**TO DO**
- 1) Explain in one or two sentences why Mr. Mc first set up the blog and what it is used for now, according to the blog page on Washington Crossing the Delaware.
- 2) List all four bulleted points that follow the words "they notice things" in the blog page on Washington Crossing the Delaware, keeping their wording.
- 3) Use the blog page on Washington Crossing the Delaware to answer the following, marking your answers the same way.
(a) What full date appears over the heading "Is that a woman in the boat?"
(b) Which museum is named with the painting?
(c) Roughly how large is the painting?

++++ DOCUMENT PASSAGE ++++

A gentle reminder ...

The goal of this blog initially was for Mr. Mc to show his students and friends what he doing while in Pennsylvania and DC in 2011. Now it's being used as a place for him, travelling colleagues and former students to discuss edumacation and history related "stuff" as well as ... well, anything which pops into his head. Mr. Mc would never knowingly embarrass either the school he loves or the family he is devoted to. By joining in the discussion, he expects the same of you.

Thursday, October 3, 2013

Is that a woman in the boat?

Washington Crossing the Delaware

  Emanuel Leutze, 1851, Metropolitan Museum of Art (New York City)
As we work through the Revolutionary War, my students and I wrestle with this painting: Washington Crossing the Deleware by Emauel Leutze. This painting is roughly twelve feet by twenty one feet and images of it do not do it justice. We wrestle with the painting as a whole, but mostly with the figures in the boat. With no background knowledge of the Deleware River, the Battle of Trenton, fashion of the 18th Century, and art composition, they notice things:
  • Is that a women in the boat? Would she really have been there?
  • Why is Washington standing? Isn't that dangerous?
  • Why are they all dressed differently. Why are some in uniforms and other not? What's the deal with free black man and the guy with beret. Would they have really been in the boat?
  • Who is the guy behind Washington?

++++ RAW DATA ++++

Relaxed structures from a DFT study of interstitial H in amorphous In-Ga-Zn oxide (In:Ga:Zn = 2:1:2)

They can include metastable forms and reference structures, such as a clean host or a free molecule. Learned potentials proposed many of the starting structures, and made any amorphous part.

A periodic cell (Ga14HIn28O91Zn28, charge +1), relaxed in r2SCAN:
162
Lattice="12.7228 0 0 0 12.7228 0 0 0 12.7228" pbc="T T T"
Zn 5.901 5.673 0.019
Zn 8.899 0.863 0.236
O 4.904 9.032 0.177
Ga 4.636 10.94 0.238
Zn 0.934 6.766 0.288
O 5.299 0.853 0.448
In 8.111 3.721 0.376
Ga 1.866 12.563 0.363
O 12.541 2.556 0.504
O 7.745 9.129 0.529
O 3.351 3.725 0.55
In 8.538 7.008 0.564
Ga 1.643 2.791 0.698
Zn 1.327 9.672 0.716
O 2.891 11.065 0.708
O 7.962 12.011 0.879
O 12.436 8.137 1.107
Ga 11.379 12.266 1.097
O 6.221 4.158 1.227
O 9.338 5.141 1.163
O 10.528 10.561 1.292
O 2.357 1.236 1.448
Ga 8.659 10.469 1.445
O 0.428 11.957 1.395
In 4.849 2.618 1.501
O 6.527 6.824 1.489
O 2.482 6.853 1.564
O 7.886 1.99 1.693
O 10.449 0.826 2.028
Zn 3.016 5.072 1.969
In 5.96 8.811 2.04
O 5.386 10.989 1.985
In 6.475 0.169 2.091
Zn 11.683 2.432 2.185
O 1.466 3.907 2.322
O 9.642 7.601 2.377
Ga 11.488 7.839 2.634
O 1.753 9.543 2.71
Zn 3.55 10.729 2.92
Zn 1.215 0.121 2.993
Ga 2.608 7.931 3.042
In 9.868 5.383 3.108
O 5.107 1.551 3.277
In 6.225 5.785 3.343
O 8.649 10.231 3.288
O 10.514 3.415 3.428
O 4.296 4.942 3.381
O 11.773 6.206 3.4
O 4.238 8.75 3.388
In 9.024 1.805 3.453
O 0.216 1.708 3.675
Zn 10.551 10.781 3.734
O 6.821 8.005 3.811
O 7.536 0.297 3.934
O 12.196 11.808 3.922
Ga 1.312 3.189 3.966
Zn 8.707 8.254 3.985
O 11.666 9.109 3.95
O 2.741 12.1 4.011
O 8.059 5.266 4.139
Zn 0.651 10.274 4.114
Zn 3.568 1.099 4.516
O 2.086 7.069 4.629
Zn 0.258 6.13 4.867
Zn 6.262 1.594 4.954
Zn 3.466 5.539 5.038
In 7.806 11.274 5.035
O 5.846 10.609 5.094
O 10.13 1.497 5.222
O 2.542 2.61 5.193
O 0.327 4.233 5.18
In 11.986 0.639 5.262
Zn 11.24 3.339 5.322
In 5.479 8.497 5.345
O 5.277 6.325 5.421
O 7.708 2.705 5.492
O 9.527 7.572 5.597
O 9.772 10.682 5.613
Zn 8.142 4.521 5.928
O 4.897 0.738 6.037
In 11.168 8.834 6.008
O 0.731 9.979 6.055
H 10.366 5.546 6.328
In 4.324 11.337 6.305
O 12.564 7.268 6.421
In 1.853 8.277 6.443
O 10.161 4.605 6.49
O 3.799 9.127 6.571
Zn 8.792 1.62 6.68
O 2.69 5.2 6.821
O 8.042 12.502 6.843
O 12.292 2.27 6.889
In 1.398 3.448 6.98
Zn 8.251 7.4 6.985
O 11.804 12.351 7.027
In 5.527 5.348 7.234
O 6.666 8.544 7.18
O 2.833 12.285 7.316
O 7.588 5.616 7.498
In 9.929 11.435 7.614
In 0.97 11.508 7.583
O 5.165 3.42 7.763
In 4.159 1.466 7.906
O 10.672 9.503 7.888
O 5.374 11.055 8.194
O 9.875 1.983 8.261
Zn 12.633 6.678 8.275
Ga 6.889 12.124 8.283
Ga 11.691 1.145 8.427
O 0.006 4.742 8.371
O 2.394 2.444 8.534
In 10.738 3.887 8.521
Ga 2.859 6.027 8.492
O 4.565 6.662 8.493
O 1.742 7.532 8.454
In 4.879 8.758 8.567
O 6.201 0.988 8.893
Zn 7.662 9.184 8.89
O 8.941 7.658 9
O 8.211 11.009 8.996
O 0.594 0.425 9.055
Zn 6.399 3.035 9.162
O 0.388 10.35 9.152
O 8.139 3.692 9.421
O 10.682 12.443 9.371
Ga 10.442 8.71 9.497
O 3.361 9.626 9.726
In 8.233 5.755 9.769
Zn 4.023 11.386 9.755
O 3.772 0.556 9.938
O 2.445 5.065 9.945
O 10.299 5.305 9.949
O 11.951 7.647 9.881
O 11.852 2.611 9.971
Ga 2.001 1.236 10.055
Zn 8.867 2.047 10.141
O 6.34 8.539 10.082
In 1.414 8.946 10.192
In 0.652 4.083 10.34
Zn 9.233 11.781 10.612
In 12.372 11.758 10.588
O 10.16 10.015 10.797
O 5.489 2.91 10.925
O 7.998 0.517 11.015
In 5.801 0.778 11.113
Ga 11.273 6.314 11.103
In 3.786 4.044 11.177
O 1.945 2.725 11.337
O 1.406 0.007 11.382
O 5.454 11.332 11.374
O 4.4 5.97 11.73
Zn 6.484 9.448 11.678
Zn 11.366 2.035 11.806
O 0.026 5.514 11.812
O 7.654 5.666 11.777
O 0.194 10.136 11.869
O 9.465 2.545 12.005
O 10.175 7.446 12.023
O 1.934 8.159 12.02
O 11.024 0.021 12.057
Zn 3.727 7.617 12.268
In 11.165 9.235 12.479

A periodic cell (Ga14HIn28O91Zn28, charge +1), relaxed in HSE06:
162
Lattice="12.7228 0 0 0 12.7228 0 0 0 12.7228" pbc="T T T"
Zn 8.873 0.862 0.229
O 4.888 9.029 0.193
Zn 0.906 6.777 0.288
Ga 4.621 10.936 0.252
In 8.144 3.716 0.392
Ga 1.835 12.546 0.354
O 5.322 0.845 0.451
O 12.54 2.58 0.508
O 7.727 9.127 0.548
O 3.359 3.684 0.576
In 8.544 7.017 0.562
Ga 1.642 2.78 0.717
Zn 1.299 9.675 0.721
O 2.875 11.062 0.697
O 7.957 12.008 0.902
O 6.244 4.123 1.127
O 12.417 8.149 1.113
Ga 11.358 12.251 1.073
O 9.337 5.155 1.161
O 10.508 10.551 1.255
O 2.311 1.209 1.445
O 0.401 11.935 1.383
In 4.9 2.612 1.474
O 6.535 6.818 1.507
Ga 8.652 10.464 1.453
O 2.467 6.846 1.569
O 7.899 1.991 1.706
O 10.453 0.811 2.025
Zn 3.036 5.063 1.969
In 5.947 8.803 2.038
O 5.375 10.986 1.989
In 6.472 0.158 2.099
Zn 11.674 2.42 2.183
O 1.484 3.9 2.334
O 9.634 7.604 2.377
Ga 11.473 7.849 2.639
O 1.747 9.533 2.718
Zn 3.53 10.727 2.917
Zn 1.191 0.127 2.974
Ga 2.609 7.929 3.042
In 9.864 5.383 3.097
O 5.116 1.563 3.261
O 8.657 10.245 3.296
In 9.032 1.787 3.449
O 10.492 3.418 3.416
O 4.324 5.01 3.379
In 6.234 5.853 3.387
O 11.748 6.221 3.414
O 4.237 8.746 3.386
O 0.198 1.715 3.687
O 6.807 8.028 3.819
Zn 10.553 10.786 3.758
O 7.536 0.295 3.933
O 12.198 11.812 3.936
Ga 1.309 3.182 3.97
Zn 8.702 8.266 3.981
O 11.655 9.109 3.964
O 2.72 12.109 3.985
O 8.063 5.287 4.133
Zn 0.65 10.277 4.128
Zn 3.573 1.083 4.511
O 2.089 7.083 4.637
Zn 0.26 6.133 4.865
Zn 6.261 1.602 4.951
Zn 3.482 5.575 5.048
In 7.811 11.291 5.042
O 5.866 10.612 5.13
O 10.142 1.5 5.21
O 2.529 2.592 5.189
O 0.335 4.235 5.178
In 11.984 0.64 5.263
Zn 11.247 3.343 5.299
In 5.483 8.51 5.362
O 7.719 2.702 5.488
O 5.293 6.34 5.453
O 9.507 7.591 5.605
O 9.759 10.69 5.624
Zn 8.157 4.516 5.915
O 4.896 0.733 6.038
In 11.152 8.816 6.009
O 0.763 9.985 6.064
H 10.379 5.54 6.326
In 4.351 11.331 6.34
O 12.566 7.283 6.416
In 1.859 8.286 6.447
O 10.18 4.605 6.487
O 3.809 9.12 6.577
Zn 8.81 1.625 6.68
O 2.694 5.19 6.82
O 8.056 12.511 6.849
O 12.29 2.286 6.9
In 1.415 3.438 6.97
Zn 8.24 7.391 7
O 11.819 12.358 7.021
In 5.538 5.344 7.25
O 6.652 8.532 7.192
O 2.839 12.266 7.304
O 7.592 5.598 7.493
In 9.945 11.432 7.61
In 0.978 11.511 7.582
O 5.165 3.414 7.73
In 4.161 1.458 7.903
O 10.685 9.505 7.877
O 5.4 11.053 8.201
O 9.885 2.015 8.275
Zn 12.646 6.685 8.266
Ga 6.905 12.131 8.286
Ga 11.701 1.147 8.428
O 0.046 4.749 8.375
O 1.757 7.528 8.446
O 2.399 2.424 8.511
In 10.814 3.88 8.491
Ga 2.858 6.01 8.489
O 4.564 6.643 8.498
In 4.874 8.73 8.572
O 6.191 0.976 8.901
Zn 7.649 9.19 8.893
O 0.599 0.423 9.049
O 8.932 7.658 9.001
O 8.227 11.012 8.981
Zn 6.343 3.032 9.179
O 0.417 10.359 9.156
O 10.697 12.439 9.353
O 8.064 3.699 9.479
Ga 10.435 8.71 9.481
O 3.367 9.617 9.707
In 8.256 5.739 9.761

++++

**EXPECTED RESPONSES**
- 1) The blog was initially meant to show Mr. Mc's students and friends what he was doing while in Pennsylvania and DC in 2011. Now it is a place for him, travelling colleagues and former students to discuss edumacation and history related "stuff", as well as anything which pops into his head.

- 2)
- Is that a women in the boat? Would she really have been there?
- Why is Washington standing? Isn't that dangerous?
- Why are they all dressed differently. Why are some in uniforms and other not? What's the deal with free black man and the guy with beret. Would they have really been in the boat?
- Who is the guy behind Washington?

- 3)
(a) Thursday, October 3, 2013
(b) Metropolitan Museum of Art (New York City)
(c) Twelve feet by twenty one feet